Problem to solve: The data is to be reproduced in full and without error.

Dataset excerpt:
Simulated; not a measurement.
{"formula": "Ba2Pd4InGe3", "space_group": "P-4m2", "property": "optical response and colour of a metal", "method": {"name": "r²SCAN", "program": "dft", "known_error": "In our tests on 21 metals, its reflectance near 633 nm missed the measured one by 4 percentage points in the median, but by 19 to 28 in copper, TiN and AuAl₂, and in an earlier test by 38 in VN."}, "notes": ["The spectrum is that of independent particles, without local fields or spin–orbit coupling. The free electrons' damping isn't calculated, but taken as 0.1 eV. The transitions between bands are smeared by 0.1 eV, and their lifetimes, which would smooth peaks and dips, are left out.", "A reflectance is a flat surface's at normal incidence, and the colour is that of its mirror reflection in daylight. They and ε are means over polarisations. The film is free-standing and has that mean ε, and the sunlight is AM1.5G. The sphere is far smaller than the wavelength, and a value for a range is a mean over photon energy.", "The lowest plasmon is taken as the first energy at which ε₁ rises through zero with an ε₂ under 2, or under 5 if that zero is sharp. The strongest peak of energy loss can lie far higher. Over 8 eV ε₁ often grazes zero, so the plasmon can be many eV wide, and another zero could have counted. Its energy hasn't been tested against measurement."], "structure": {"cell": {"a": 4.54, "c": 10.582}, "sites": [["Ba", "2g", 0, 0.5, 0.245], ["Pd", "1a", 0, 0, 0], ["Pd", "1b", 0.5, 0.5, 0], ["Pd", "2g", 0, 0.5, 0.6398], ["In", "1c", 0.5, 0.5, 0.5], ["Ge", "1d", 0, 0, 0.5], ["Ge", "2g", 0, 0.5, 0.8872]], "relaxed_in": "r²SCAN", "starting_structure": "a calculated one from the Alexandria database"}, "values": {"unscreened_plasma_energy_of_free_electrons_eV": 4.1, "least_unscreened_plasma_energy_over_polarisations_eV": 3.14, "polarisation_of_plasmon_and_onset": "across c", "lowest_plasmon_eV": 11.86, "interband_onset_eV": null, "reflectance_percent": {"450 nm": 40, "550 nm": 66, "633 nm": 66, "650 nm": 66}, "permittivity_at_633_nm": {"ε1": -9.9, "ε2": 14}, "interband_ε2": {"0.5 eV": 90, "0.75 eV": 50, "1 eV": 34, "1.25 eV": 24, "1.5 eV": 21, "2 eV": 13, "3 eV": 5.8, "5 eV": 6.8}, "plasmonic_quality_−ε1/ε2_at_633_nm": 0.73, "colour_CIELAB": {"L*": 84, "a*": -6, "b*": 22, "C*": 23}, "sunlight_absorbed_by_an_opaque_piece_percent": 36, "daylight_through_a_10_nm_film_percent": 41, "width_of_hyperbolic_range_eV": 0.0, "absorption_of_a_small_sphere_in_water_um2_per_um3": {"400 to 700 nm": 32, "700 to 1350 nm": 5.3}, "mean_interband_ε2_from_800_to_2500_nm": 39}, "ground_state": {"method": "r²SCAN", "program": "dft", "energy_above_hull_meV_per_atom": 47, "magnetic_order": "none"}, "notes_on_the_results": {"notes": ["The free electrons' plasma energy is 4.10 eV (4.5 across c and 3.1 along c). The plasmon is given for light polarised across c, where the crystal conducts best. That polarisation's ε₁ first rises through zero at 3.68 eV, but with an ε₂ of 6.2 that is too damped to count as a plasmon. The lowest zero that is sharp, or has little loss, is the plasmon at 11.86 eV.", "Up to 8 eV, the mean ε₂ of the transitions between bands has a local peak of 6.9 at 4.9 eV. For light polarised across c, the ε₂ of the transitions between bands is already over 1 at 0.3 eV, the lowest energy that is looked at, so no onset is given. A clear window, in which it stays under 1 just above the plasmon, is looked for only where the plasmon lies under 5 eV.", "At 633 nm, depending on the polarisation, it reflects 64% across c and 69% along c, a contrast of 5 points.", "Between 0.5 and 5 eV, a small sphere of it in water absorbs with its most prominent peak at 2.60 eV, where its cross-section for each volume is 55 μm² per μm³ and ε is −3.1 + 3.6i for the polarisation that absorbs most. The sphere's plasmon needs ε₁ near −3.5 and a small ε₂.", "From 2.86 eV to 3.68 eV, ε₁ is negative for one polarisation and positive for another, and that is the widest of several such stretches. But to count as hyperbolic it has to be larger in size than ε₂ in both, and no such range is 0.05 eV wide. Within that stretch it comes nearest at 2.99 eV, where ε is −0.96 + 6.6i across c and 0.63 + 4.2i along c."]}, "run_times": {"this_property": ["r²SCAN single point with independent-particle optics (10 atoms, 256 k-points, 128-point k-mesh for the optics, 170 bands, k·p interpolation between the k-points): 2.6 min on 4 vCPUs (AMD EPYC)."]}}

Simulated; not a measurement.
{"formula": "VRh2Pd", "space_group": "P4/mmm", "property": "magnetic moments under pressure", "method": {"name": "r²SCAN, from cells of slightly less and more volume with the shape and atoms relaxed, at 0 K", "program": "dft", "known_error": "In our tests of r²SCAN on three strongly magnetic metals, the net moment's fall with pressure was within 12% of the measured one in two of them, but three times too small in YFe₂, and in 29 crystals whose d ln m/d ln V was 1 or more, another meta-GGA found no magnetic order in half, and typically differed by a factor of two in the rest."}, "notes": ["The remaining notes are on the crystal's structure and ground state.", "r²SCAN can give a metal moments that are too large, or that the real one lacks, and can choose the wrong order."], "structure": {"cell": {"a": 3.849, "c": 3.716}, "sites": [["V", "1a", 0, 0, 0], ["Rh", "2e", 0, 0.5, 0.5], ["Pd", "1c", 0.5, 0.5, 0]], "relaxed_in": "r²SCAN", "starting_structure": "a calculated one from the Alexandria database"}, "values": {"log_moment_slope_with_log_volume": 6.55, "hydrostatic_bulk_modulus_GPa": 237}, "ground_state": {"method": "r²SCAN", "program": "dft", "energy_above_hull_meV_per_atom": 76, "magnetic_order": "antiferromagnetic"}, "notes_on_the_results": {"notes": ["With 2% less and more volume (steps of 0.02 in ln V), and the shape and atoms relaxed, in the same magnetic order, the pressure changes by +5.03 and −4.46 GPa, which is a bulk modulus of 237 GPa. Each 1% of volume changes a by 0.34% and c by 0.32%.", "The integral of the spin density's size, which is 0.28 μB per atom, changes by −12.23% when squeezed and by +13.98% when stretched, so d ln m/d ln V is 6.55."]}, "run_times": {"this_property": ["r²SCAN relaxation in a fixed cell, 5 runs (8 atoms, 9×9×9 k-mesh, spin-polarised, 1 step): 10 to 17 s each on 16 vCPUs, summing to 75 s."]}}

Expected answer:
Simulated; not a measurement.
{"formula": "Ba2Pd4InGe3", "space_group": "P-4m2", "property": "optical response and colour of a metal", "method": {"name": "r²SCAN", "program": "dft", "known_error": "In our tests on 21 metals, its reflectance near 633 nm missed the measured one by 4 percentage points in the median, but by 19 to 28 in copper, TiN and AuAl₂, and in an earlier test by 38 in VN."}, "notes": ["The spectrum is that of independent particles, without local fields or spin–orbit coupling. The free electrons' damping isn't calculated, but taken as 0.1 eV. The transitions between bands are smeared by 0.1 eV, and their lifetimes, which would smooth peaks and dips, are left out.", "A reflectance is a flat surface's at normal incidence, and the colour is that of its mirror reflection in daylight. They and ε are means over polarisations. The film is free-standing and has that mean ε, and the sunlight is AM1.5G. The sphere is far smaller than the wavelength, and a value for a range is a mean over photon energy.", "The lowest plasmon is taken as the first energy at which ε₁ rises through zero with an ε₂ under 2, or under 5 if that zero is sharp. The strongest peak of energy loss can lie far higher. Over 8 eV ε₁ often grazes zero, so the plasmon can be many eV wide, and another zero could have counted. Its energy hasn't been tested against measurement."], "structure": {"cell": {"a": 4.54, "c": 10.582}, "sites": [["Ba", "2g", 0, 0.5, 0.245], ["Pd", "1a", 0, 0, 0], ["Pd", "1b", 0.5, 0.5, 0], ["Pd", "2g", 0, 0.5, 0.6398], ["In", "1c", 0.5, 0.5, 0.5], ["Ge", "1d", 0, 0, 0.5], ["Ge", "2g", 0, 0.5, 0.8872]], "relaxed_in": "r²SCAN", "starting_structure": "a calculated one from the Alexandria database"}, "values": {"unscreened_plasma_energy_of_free_electrons_eV": 4.1, "least_unscreened_plasma_energy_over_polarisations_eV": 3.14, "polarisation_of_plasmon_and_onset": "across c", "lowest_plasmon_eV": 11.86, "interband_onset_eV": null, "reflectance_percent": {"450 nm": 40, "550 nm": 66, "633 nm": 66, "650 nm": 66}, "permittivity_at_633_nm": {"ε1": -9.9, "ε2": 14}, "interband_ε2": {"0.5 eV": 90, "0.75 eV": 50, "1 eV": 34, "1.25 eV": 24, "1.5 eV": 21, "2 eV": 13, "3 eV": 5.8, "5 eV": 6.8}, "plasmonic_quality_−ε1/ε2_at_633_nm": 0.73, "colour_CIELAB": {"L*": 84, "a*": -6, "b*": 22, "C*": 23}, "sunlight_absorbed_by_an_opaque_piece_percent": 36, "daylight_through_a_10_nm_film_percent": 41, "width_of_hyperbolic_range_eV": 0.0, "absorption_of_a_small_sphere_in_water_um2_per_um3": {"400 to 700 nm": 32, "700 to 1350 nm": 5.3}, "mean_interband_ε2_from_800_to_2500_nm": 39}, "ground_state": {"method": "r²SCAN", "program": "dft", "energy_above_hull_meV_per_atom": 47, "magnetic_order": "none"}, "notes_on_the_results": {"notes": ["The free electrons' plasma energy is 4.10 eV (4.5 across c and 3.1 along c). The plasmon is given for light polarised across c, where the crystal conducts best. That polarisation's ε₁ first rises through zero at 3.68 eV, but with an ε₂ of 6.2 that is too damped to count as a plasmon. The lowest zero that is sharp, or has little loss, is the plasmon at 11.86 eV.", "Up to 8 eV, the mean ε₂ of the transitions between bands has a local peak of 6.9 at 4.9 eV. For light polarised across c, the ε₂ of the transitions between bands is already over 1 at 0.3 eV, the lowest energy that is looked at, so no onset is given. A clear window, in which it stays under 1 just above the plasmon, is looked for only where the plasmon lies under 5 eV.", "At 633 nm, depending on the polarisation, it reflects 64% across c and 69% along c, a contrast of 5 points.", "Between 0.5 and 5 eV, a small sphere of it in water absorbs with its most prominent peak at 2.60 eV, where its cross-section for each volume is 55 μm² per μm³ and ε is −3.1 + 3.6i for the polarisation that absorbs most. The sphere's plasmon needs ε₁ near −3.5 and a small ε₂.", "From 2.86 eV to 3.68 eV, ε₁ is negative for one polarisation and positive for another, and that is the widest of several such stretches. But to count as hyperbolic it has to be larger in size than ε₂ in both, and no such range is 0.05 eV wide. Within that stretch it comes nearest at 2.99 eV, where ε is −0.96 + 6.6i across c and 0.63 + 4.2i along c."]}, "run_times": {"this_property": ["r²SCAN single point with independent-particle optics (10 atoms, 256 k-points, 128-point k-mesh for the optics, 170 bands, k·p interpolation between the k-points): 2.6 min on 4 vCPUs (AMD EPYC)."]}}

Simulated; not a measurement.
{"formula": "VRh2Pd", "space_group": "P4/mmm", "property": "magnetic moments under pressure", "method": {"name": "r²SCAN, from cells of slightly less and more volume with the shape and atoms relaxed, at 0 K", "program": "dft", "known_error": "In our tests of r²SCAN on three strongly magnetic metals, the net moment's fall with pressure was within 12% of the measured one in two of them, but three times too small in YFe₂, and in 29 crystals whose d ln m/d ln V was 1 or more, another meta-GGA found no magnetic order in half, and typically differed by a factor of two in the rest."}, "notes": ["The remaining notes are on the crystal's structure and ground state.", "r²SCAN can give a metal moments that are too large, or that the real one lacks, and can choose the wrong order."], "structure": {"cell": {"a": 3.849, "c": 3.716}, "sites": [["V", "1a", 0, 0, 0], ["Rh", "2e", 0, 0.5, 0.5], ["Pd", "1c", 0.5, 0.5, 0]], "relaxed_in": "r²SCAN", "starting_structure": "a calculated one from the Alexandria database"}, "values": {"log_moment_slope_with_log_volume": 6.55, "hydrostatic_bulk_modulus_GPa": 237}, "ground_state": {"method": "r²SCAN", "program": "dft", "energy_above_hull_meV_per_atom": 76, "magnetic_order": "antiferromagnetic"}, "notes_on_the_results": {"notes": ["With 2% less and more volume (steps of 0.02 in ln V), and the shape and atoms relaxed, in the same magnetic order, the pressure changes by +5.03 and −4.46 GPa, which is a bulk modulus of 237 GPa. Each 1% of volume changes a by 0.34% and c by 0.32%.", "The integral of the spin density's size, which is 0.28 μB per atom, changes by −12.23% when squeezed and by +13.98% when stretched, so d ln m/d ln V is 6.55."]}, "run_times": {"this_property": ["r²SCAN relaxation in a fixed cell, 5 runs (8 atoms, 9×9×9 k-mesh, spin-polarised, 1 step): 10 to 17 s each on 16 vCPUs, summing to 75 s."]}}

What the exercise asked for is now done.